So when you have CPU with Simultaneous Multi Threading (SMT) like Intel’s Hyperthreading, the workload isn’t necessarily distributed to actual physical cores of the CPU.
When the CPU is working through the instructions it receives from the software it is running, those instructions rarely use ALL of the cores resources.
For example, a core might have 4 Arithmetic Processing Units, but an instruction only needs 2. So you have 2 spare APUs going unused on that core.
If you have another instruction in the queue that also only needs 2 APUs, you could execute both of those instructions on the same core at the same time and get more performance out of your CPU.
That’s what SMT implementations do. They organise instructions so that multiple threads can be executed on the same physical core simultaneously by fitting them into the cores resources.
And that’s where virtual cores come from, 2 virtual cores per physical core means the CPU will always be trying to share its resources so it has two threads executing where ever possible.

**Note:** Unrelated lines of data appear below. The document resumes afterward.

DFT results

When LaS in Fm-3m (fixed LaSe cell) is calculated with DFT-PBEsol, the elastic constant C44 is 24.62 GPa, the Poisson's ratio (Hill average) is 0.232, the longitudinal speed of sound in a polycrystal is 4.366 km/s, the transverse speed of sound in a polycrystal is 2.579 km/s and the elastic Debye temperature is 282.6 K. As measured, unstrained LaS (Fm-3m) has a Debye temperature of 276 K (calorimetric, low-temperature specific heat). When Cu2S in Pn-3m (+3% biaxial strain parallel to (001)) is calculated with DFT (r2SCAN), the density is 4.479 g/cm³, the mean distance to the nearest neighbour is 2.128 Å, the shortest distance from S to its first shell of neighbours is 2.128 Å, the longest distance from S to its first shell of neighbours is 2.128 Å and the strain normal to the (001) plane is -5.934 %. Measurements on unstrained Cu2S (chalcocite, orthorhombic) find a density of 5.6 g/cm³. When ordered Hf0.5Ti0.5O2 in Cm (+2% uniaxial strain parallel to [010]) is calculated with PET-OMat-S (machine-learned potential), the volume is 14 Å³/atom. When MgCu2TiO4 in P-6m2 is calculated with DFT-PBE, the calculated band gap is 0.0 eV. When Ni3Ag3Sn2 in Pm is calculated with DFT-PBEsol, the density of states within about 0.2 eV of the Fermi level is 0.726 states/eV per atom. We ran DFT-PBE on ordered Hf0.5Zr0.5O2 in Pban and found that its calculated band gap is 4.3 eV. We ran GW (G0W0 from PBE) on rutile SnO2 in P42/mnm and found that its calculated band gap is 2.4 eV. In experiments on it, the band gap is 3.6 eV (300 K, optical). We ran DFT (LDA) on a two-dimensional crystal of GeSb2Se2Te2 and found that its calculated smallest direct gap is 0.477 eV. When KLaSi4 in Pmmm (+3% biaxial strain parallel to (100)) is calculated with DFT-PBEsol, the density of states within about 0.2 eV of the Fermi level is 0.421 states/eV per atom. We ran PET-OMAD-S (machine-learned potential) on ordered Sn0.25Si0.25Ge0.5 in P3m1 (+2% biaxial strain parallel to (0001)) and found that its volume is 25 Å³/atom. We ran HSEsol on α-cristobalite SiO2 in P41212 (+3.6% biaxial strain in the (001) plane) and found that its calculated smallest direct gap is 7.200 eV. Measurements on unstrained SiO2 (P42/mnm) find an optical gap of 8.75 eV (single crystal, 290 K, optical absorption threshold). We ran SCAN on a two-dimensional crystal of ordered SnS0.5Se0.5 (+2.4% uniaxial strain along the shortest lattice vector, other dimensions fixed) and found that its energy relative to the unstrained cell is 3.551 meV/atom and its uniaxial stress, positive in tension is 1.009 N/m. When LiLaO2 in R-3m is calculated with DFT-PBEsol, the density is 5.268 g/cm³, the mean distance to the nearest neighbour is 2.417 Å, the lattice constant a is 3.608 Å, the lattice constant c is 14.91 Å and the mean distance from the Li site to its 6 nearest neighbours is 2.445 Å. When Co3NiSi8 in R-3m (-2% biaxial strain in the (10-10) plane) is calculated with PET-OMat-S (machine-learned potential), the energy relative to the unstrained cell is 8.807 meV/atom and the mean in-plane stress, positive in tension is -5.572 GPa. When ordered BaZr0.5Ti0.5O3 in P4mm is calculated with rigid-ion Morse (force field) (remark: doubtful), the volume is 14 Å³/atom. We ran DFT-PBE on GeSi2N4 in Cc (biaxially strained by -3% in the (001) plane, cell otherwise fixed) and found that its calculated band gap is 3.7 eV. We ran DFT (LDA) on Ag and found that its volume is 16 Å³/atom. When it is measured, the volume is 17.06 Å³/atom (diffraction). When K4ZnP2 in R-3m is calculated with DFT-PBE (remark: without LO-TO splitting), the highest zone-center phonon is 395 cm-1. As measured, it has a highest zone-centre phonon of 415 cm⁻¹ (powder, far-infrared absorption). When InScN2 in P3m1 is calculated with DFT (LDA), the static dielectric constant is 13. We ran PBE+U on Ba5Mn3O10 in I4/mmm and found that its lattice constant a is 5.527 Å and its lattice constant c is 18.97 Å. We ran hybrid DFT (HSE06) on LaGaO3 in Imma (+1.5% uniaxial strain parallel to [001]) and found that its calculated band gap is 4.8 eV. When unstrained LaGaO3 (Pnma) is measured, the band gap is 4.4 eV. When In6CS in P-6m2 is calculated with MACE-MPA-0 (machine-learned potential), the lowest optical phonon at the zone centre (negative if imaginary) is -159.3 cm⁻¹. We ran hybrid DFT (HSE06) on InScO3 in P63/mmc (fixed InGaO3 cell) and found that its calculated smallest direct gap is 4.681 eV. We ran EAM (force field) on CuTa in Pm-3m and found that its volume is 15 Å³/atom.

{"compound": "(100) Te surface", "space_group": "Cmmm, orthorhombic", "system": "6.8 Å film", "measured": "Te (A8, P3121): work function 4.76 eV (photoelectric)", "method": "optB88-vdW", "remark": "doubtful", "electron work function [eV]": 5.08}
{"compound": "InGa2P3", "space_group": "I-4m2", "system": "(100) surface, 7.9 Å film", "method": "LDA", "ionization potential (IP) [eV]": 5.40}
{"compound": "PbS2Sn", "space_group": "P21/m, monoclinic", "system": "2D slab, 1 layer", "method": "LDA", "remark": "doubtful", "average electron effective mass [m_0]": 0.21}
{"compound": "(100) InNi2Sb surface", "space_group": "Pmn21, orthorhombic", "system": "7.6 Å film", "method": "PBEsol", "surface energy per unit area [J m-2]": 1.24}
{"compound": "Ba6SnSiO10", "space_group": "I-42m", "method": "LDA", "remark": "doubtful: it includes the strain energy of another functional's geometry", "formation energy from the elements [eV atom⁻¹]": -2.90}
{"compound": "(100) ordered Zr0.5Ti0.5Si surface", "space_group": "Pmn21, orthorhombic", "system": "5.6 Å film", "method": "LDA", "N(E) within ~0.2 eV of EF [states/eV per atom]": 0.558}
{"compound": "PbTiBr6", "space_group": "R3", "method": "rSCAN", "computed bandgap energy [eV]": 1.61}
{"compound": "F6K2Ti", "space_group": "P-3m1, trigonal", "measured": "volume 14.63 Å³/atom (diffraction)", "method": "SevenNet-0 (machine-learned potential)", "volume per atom [Å^3/atom]": 15.6}
{"compound": "Hf3Zr", "space_group": "Imm2", "method": "PBE", "volume per atom [Å^3/atom]": 22.7}
{"compound": "(11-20) AlGaIn2P4 surface", "space_group": "P3m1, trigonal", "system": "6.1 Å film", "method": "PBEsol", "ionization potential (IP) [eV]": 5.55}
{"compound": "(10-10) dhcp Al surface", "system": "4.9 Å film", "measured": "Al (Fm-3m): mean surface energy 0.98 J/m²", "method": "PET-OMAD-S (machine-learned potential)", "surface energy per unit area [J m-2]": 0.89}
{"compound": "Cd5Se4Te", "space_group": "Cm", "system": "neutral Se vacancy (site 1 of 4), 30-atom cell", "measured": "CdSe0.8Te0.2 (alloy, P63mc): band gap 1.56 eV (film, optical absorption)", "method": "HSE06", "computed maximum gap around the Fermi energy [eV]": 1.202, "computed E_gap (HOMO-LUMO) [eV]": 1.202}
{"compound": "Cd3Hg3SSe5", "space_group": "P3m1, trigonal", "system": "neutral S interstitial (S_i), 36-atom cell, from the pure elements", "method": "LDA", "remark": "doubtful: it includes the strain energy of another functional's geometry", "defect formation enthalpy ΔHf [eV]": 0.82}
{"compound": "D023 Al3Zr", "system": "neutral Zr vacancy (V_Zr), 32-atom cell", "method": "r²SCAN", "N(E) within ~0.4 eV of EF [states/eV per atom]": 0.282}
{"compound": "Ir3Se4Te2", "space_group": "Cm, monoclinic", "method": "rSCAN", "remark": "doubtful: it includes the strain energy of another functional's geometry", "mixing energy relative to IrTe2 and IrSe2 in the C2/m structure [meV atom⁻¹]": -5.182}
{"compound": "GaP", "system": "Si substituting for P (Si_P), 1 in 16", "method": "PBE", "a-axis length [Å]": 5.512, "average of the 4 shortest interatomic distances from the doping site [Å]": 2.388, "lattice volume change on a per-atom basis [%]": 0.506}
{"compound": "HfSe3TeZr", "space_group": "P21/m, monoclinic", "method": "PBE+D3(BJ)", "a-axis length [Å]": 9.030, "unit-cell parameter b [Å]": 3.754, "lattice constant c [Å]": 9.035, "ρ [g cm⁻³]": 6.885, "mean nearest-neighbour distance [Å]": 2.697, "conventional unit-cell parameter β [deg]": 92.63}
{"compound": "(010) monoclinic Cu2S3Sn surface", "system": "16.9 Å film", "method": "r²SCAN", "computed smallest direct gap [eV]": 0.157}
{"compound": "(11-20) AgIrLa2Sb2 surface", "space_group": "R3m, rhombohedral", "system": "4.7 Å film", "method": "PBE", "surface energy per unit area [J m-2]": 0.67}
{"compound": "Sc4YN5", "space_group": "C2/m", "system": "neutral Y vacancy, 50-atom cell, from the pure elements", "method": "r²SCAN+D3(BJ)", "remark": "doubtful: it includes the strain energy of another functional's geometry", "defect formation enthalpy ΔHf [eV]": 9.56}
{"compound": "CoNiIn2", "space_group": "P4/mmm", "system": "(110) surface, 4.3 Å film", "method": "LDA", "N(E) within ~0.2 eV of EF [states/eV per atom]": 1.220, "near-EF spin polarization [%]": -34.58, "largest local spin magnetic moment μ_spin [μ_B]": 0.804}
{"compound": "(11-20) ordered InP0.5As0.5 surface", "space_group": "R3m, rhombohedral", "system": "10.6 Å film", "method": "r²SCAN", "ionization potential (IP) [eV]": 5.24}
{"compound": "RhSi3Th", "space_group": "I4mm, tetragonal", "system": "neutral Th interstitial (Th_i), 25-atom cell", "method": "optB88-vdW", "N(E) within ~0.4 eV of EF [states/eV per atom]": 0.416}
{"compound": "(11-20) ordered Cd0.5Zn0.5S surface", "space_group": "P3m1, trigonal", "system": "4.0 Å film", "method": "HSE06@PBE", "computed smallest direct gap [eV]": 3.659}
First-principles data

Compound & System & Theory & Remark & Result \\
\hline
amorphous oxide with a metal composition of In:Ga:Zn = 4:2:3 & O atom (bonded to 2 In and 1 Ga; 3.73 Å from the defect) at an O vacancy holding one H (charge -1; as H on metal; the missing O was bonded to 3 In; nearest metals In at 1.4 Å, In at 2.1 Å, In at 2.3 Å, Zn at 2.9 Å and Zn at 3.3 Å) & HSE06 on r²SCAN geometries & such values missed their lab check; a learned potential made the glass; it may ionize in a larger cell; metals trap two of the electrons, and in HSE06 such forms are almost never as stable as charge +1 & C_Q (e²qQ/h) of ¹⁷O 5.15 MHz \\
the aqueous cleavage of the Si-O bond of SiF3-OSiH3 (a cluster model of SiO2) by HF with acetic acid & 3 further explicit waters, etchant at 1 mol/L, its parts already together, associative path & r²SCAN-D4/SMD//B3LYP-D4 & this method missed its lab check & relative free energy of the product complex (PC) at 25 °C, with the sum of the isolated reactants set to zero -0.7 kJ mol⁻¹ \\
amorphous HfO2 with 6.7 OH per nm² & reaction O-H* + HfCp2Cl2 → O-Hf(C5H5)Cl2* + CpH (HfCp2Cl2 = dichlorobis(cyclopentadienyl)hafnium) at a full inhibitor layer of butanethiol (bound by BuSH + OH* → C4H9S* + H2O; 3.3 per nm²), less one molecule per cell,, 1.19 nm² cell, gas at 10 Pa & transition-state theory on HSE06-D3(BJ)//r²SCAN+rVV10 & not checked against measurements; from a constrained structure, not a true saddle; one patch of a glass that a learned potential made; with estimated vibrations & common logarithm of the forward reaction rate coefficient (per second, from the adsorbed state) at 250 °C 0.0 \\
the reaction Ir(C2H4)2(Cp)* → Ir(cyclo[CCHCHCHCH])(C2H4)2* + H* on Ir(111) & - & rev-vdW-DF2 & this method missed its lab check; the barrier may be too low, as DFT didn't follow the whole path; no saddle, as the path falls straight to the products & maximum energy along the proposed reaction path, relative to the adsorbed reactant 0.13 eV; top of the proposed energy profile, with the gas-phase reactant as the zero of energy -0.94 eV \\
reaction (MeCp)* → cyclo[C(CH2)CHCHCHCH]* + H* on Si-terminated PtSi(011) (axes b < a < c) & - & RPBE//rev-vdW-DF2 & the barrier may be too low, as DFT didn't follow the whole path & E$_{TS}$ − E$_{IS}$, with the adsorbed reactant as initial state 0.88 eV \\
the gas-phase reaction Zn(OEt)2 + HF → ZnF(OEt) + EtOH & - & ωB97M(2)//PBE0-D3(BJ) & not checked against measurements; the saddle lies below the separated products; the reactants first form a complex; the barrier from the reactants' complex may be much higher & enthalpy of activation, ΔH‡, at T = 298 K for a single step, with separated reactants as the zero of enthalpy -46.0 kJ mol⁻¹ \\
cyclo[CH(CH3)CH2CH2CH2CH2] adsorbed on Al/Sc-terminated Al3Sc(111) & - & r²SCAN+rVV10//rev-vdW-DF2 & the same calculation in rev-vdW-DF2 missed its lab check on binding energies & harmonic ΔG$_{ads}$ at 200 °C, 10 Pa 0.67 eV; harmonic ΔG$_{ads}$ at 300 °C, 10 Pa 0.91 eV; harmonic ΔG$_{ads}$ at 400 °C, 10 Pa 1.15 eV \\
bond scission of adsorbed CH$_3$C(CH$_3$)O that gives CH$_3$C(CH$_2$)O* and H* on ruthenium (0001) & - & r²SCAN+rVV10//rev-vdW-DF2 & not checked against measurements & surface reaction energy ΔE, each adsorbate in its own cell -0.74 eV \\
the reaction CHCHCHCC* → CHCHCH* + C2* on Ni/Si-terminated NiSi(111) & - & harmonic transition-state theory on RPBE//rev-vdW-DF2 & - & log10 of the forward rate coefficient in s⁻¹ at 200 °C -3.9; log10 of the forward rate coefficient in s⁻¹ at 300 °C -1.0; log10 of the forward rate coefficient in s⁻¹ at 400 °C 1.1; common logarithm of the rate constant of the back reaction in s⁻¹ per site, at 300 °C and unit coverages -1.1 \\
N_O defect in a-In-Ga-Zn-O with a cation ratio of In:Ga:Zn = 4:1:1 & at an O site originally bonded to Ga at 1.82 Å, In at 2.11 Å, In at 2.17 Å & HISS & a learned potential made the glass; not checked against measurements, and a related check on crystals missed; one site in one model & reaction energy E$_r$ for occupying the vacant O site from ½N$_2$ (charge state going from 0 to -1, electron chemical potential at the CBM, negative if downhill) 0.52 eV; reaction energy E$_r$ for occupying the vacant O site from ½N$_2$ (charge state going from +2 to -1, electron chemical potential at the CBM, negative if downhill) 0.57 eV \\
amorphous oxide with a metal composition of In:Ga:Zn = 1:3:2 & O atom (neighbours Ga at 1.87 Å (which has 4 O), Ga at 1.92 Å (3 O), In at 2.09 Å (5 O); 2.3 Å from the defect) at an O vacancy (charge 0; the missing O was bonded to 1 In, 1 Ga and 1 Zn; nearest metals Ga at 1.4 Å, Zn at 1.6 Å, In at 2.4 Å, Ga at 3.1 Å and In at 3.4 Å), 1 eV broadening, energy scale calibrated to ZnO's measured peak & r²SCAN with a full core hole & such values missed their lab check; a learned potential made the glass & oxygen K-edge XAS onset (0.25 Mb cross-section threshold) 531.50 eV; E$_{centroid}$ (O K-edge XAS, 528–548 eV) 538.66 eV; energy of the 1st of 3 peaks in the oxygen K-edge X-ray absorption spectrum 534.5 eV; O K-edge absorption peak energy (2nd of 3 peaks) 539.1 eV; position of the 3rd of 3 oxygen K-edge X-ray absorption peaks 546.4 eV \\
a-SiO$_2$ functionalized with OH at 4.1 groups/nm² & C atom (in C6H16N, which has no bond to the surface; bonded to 2 H, N and C; one of 3 alike) of reacted NEt3 (turned into C6H16N (with H from the slab, with no bond to the surface)), coverage 0.69 per nm² & r²SCAN on r²SCAN+rVV10 geometries & one small patch, and a learned potential made the glass; the surface is metastable, as it has a lower form; other products may be lower & C Bader charge (ground state) 0.27 e; Bader charge of C with the core hole (hole charge included) -0.80 e; Bader electrons gained by the adsorbate upon core-hole creation (overestimates the charge transfer) 0.07; spread of the C 1s initial-state shifts across like atoms (highest minus lowest) 0.26 eV \\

But because you want always get instructions that can fit together, especially from two specific threads, using virtual cores will never perform as consistently well as using separate physical cores.
Now what affinity is is specifying that you want some software to execute on that core as much as possible.
And basically no one thinks to write their application with a process affinity of anything other than the first group.
So you get a lot of things (including the OS) competing for those group resources while the rest of the CPU goes unused.
So when you set affinity to something other than the first group, that process will all but get a physical core to itself.